=== PROBLEM REQUIREMENTS ===
According to the forum thread about LAM and tkill below, which version of Fedora Core were the nodes updated to? Answer in a few words, please.

START EXERCISE PASSAGE

On Dec 8, 2004, at 5:45 AM, Roderick Johnstone wrote:
> We've been using LAM for a little over a year.
>
> I've just updated the nodes we run lam on to Fedora Core 2 and lam to
> 7.1.1, and we are now seeing a problem which was not present before.
> We run these diskless nodes with an nfs mounted root and /tmp. To
> provoke the problem:
>
> 1) lamboot a universe with say 4 nodes
> 2) lamhalt
> 3) Each node in the lam universe now has tkill running at 100% cpu
>
> I can run MPI jobs between 1) and 2) fine.
> After 2, the lamd seems to be shut down fine.
>
> I've attached an strace to one of the tkill processes and its in a
> tight loop trying to unlink eg .nfs006a081000000345 in the
> /tmp/lam-rmj_at_blah directory.
Hi -
I think we found the problem - tkill was inheriting that file
descriptor from the lamd that started it. I've added a fix to SVN.
Can you try our nightly tarball and see if the problem persists?
http://www.lam-mpi.org/svn/
Thanks,
Brian
--
Brian Barrett
LAM/MPI developer and all around nice guy
Have a LAM/MPI day: http://www.lam-mpi.org/
|

END EXERCISE PASSAGE
START INFORMATION SHOWN

Calculated properties

compound & case & functional & remark & log10 of the upper-bound first-order rate constant (s⁻¹) in the high-pressure limit at 200 °C & log10 of the upper-bound first-order rate constant (s⁻¹) in the high-pressure limit at 300 °C & log10 of the upper-bound first-order rate constant (s⁻¹) in the high-pressure limit at 400 °C \\
\hline
gas-phase reaction SiMe3(OtBu) → SiMe2(OtBu) + Me & - & a collision-limit estimate on ωB97M-V//PBE0-D3(BJ) & not checked against measurements & -25.0 & -17.4 & -12.1 \\
gas-phase reaction Ga(tBu)Cl2 → GaCl2 + tBu & - & a collision-limit estimate on r2SCAN-D4//PBE0-D3(BJ) & not checked against measurements & -7.1 & -2.4 & 0.8 \\
gas-phase reaction GaH3(OH2) → GaH3 + H2O & - & a collision-limit estimate on PBE0-D3(BJ) & not checked against measurements & 10.5 & 11.4 & 12.0 \\
gas-phase reaction Zr(NMe2)(OH)3 → Zr(OH)3 + NMe2 & - & a collision-limit estimate on ωB97M-V//PBE0-D3(BJ) & not checked against measurements & -20.0 & -13.3 & -8.6 \\
the gas-phase reaction Ti(GeH3)Cl3 → TiCl3 + GeH3 & - & a collision-limit estimate on ωB97M-V//PBE0-D3(BJ) & not checked against measurements; unsure, as CCSD(T) disagrees & 2.7 & 5.4 & 7.2 \\
gas-phase reaction SnMe(NH2)3 → SnMe(NH2)2 + NH2 & - & a collision-limit estimate on r2SCAN-D4//PBE0-D3(BJ) & not checked against measurements & -12.3 & -6.9 & -3.2 \\
gas-phase reaction Mo(OH)5 → Mo(OH)4 + OH & - & a collision-limit estimate on r2SCAN-D4//PBE0-D3(BJ) & not checked against measurements & -22.1 & -15.0 & -10.0 \\
gas-phase reaction CuCl(NH3) → CuCl + NH3 & - & a collision-limit estimate on r2SCAN-D4//PBE0-D3(BJ) & not checked against measurements & -3.9 & -0.2 & 2.3 \\
gas-phase reaction InCl3 → InCl2 + Cl & - & a collision-limit estimate on r2SCAN-D4//PBE0-D3(BJ) & not checked against measurements & -21.7 & -14.9 & -10.1 \\
gas-phase reaction SiH2(OH2) → SiH2 + H2O & - & a collision-limit estimate on ωB97M(2)//PBE0-D3(BJ) & not checked against measurements & 9.7 & 10.8 & 11.5 \\
gas-phase reaction BF(OH)2 → B(OH)2 + F & - & a collision-limit estimate on ωB97M-V//PBE0-D3(BJ) & not checked against measurements & -60.7 & -47.1 & -37.5 \\
gas-phase reaction ReCp(CO)2(NH3) → ReCp(CO)(NH3) + CO & - & a collision-limit estimate on ωB97M(2)//PBE0-D3(BJ) & not checked against measurements & -11.1 & -5.9 & -2.4 \\
the gas-phase reaction S(OMe)2 → S(OMe) + OMe & - & a collision-limit estimate on ωB97M-V//PBE0-D3(BJ) & not checked against measurements & -10.1 & -5.1 & -1.5 \\
gas-phase reaction GaCpMe2 → GaMe2 + Cp & - & a collision-limit estimate on CCSD(T)//PBE0-D3(BJ) & not checked against measurements & -12.9 & -7.3 & -3.3 \\
gas-phase reaction InBr3(AsH3) → InBr3 + AsH3 & - & a collision-limit estimate on r2SCAN-D4//PBE0-D3(BJ) & not checked against measurements & 11.5 & 12.5 & 13.1 \\
gas-phase reaction SrBr2 → SrBr + Br & - & a collision-limit estimate on PBE0-D3(BJ) & not checked against measurements & -29.7 & -21.8 & -16.2 \\
gas-phase reaction Mg(Me-amd)2 → Mg(Me-amd) + Me-amd & Me-amd: N,N'-dimethylacetamidinato & a collision-limit estimate on ωB97M-V//PBE0-D3(BJ) & not checked against measurements & -28.1 & -19.7 & -13.7 \\
gas-phase reaction Mo(iPrCp)2H2 → Mo(iPrCp)H2 + iPrCp & - & a collision-limit estimate on PBE0-D3(BJ) & not checked against measurements; a ground state's spin is unsure & -29.0 & -19.7 & -13.2 \\
gas-phase reaction NbMeCl4 → NbCl4 + Me & - & a collision-limit estimate on CCSD(T)//PBE0-D3(BJ) & not checked against measurements & -0.1 & 3.1 & 5.3 \\
gas-phase reaction GeH3 → GeH2 + H & - & a collision-limit estimate on ωB97M(2)//PBE0-D3(BJ) & not checked against measurements & -10.7 & -6.0 & -2.7 \\
gas-phase reaction YPh3 → YPh2 + Ph & - & a collision-limit estimate on ωB97M-V//PBE0-D3(BJ) & not checked against measurements & -18.7 & -12.1 & -7.4 \\
gas-phase reaction Te(vinyl)Cl → TeCl + vinyl & - & a collision-limit estimate on PBE0-D3(BJ) & not checked against measurements; spin-orbit coupling is treated only roughly & -9.8 & -5.0 & -1.6 \\
gas-phase reaction In(nPr)3 → In(nPr)2 + nPr & - & a collision-limit estimate on CCSD(T)//PBE0-D3(BJ) & not checked against measurements & -6.8 & -2.0 & 1.5 \\
gas-phase reaction BeI2 → BeI + I & - & a collision-limit estimate on PBE0-D3(BJ) & not checked against measurements & -25.3 & -18.1 & -13.0 \\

END INFORMATION SHOWN

=== RESULT OF THE TASK ===
Fedora Core 2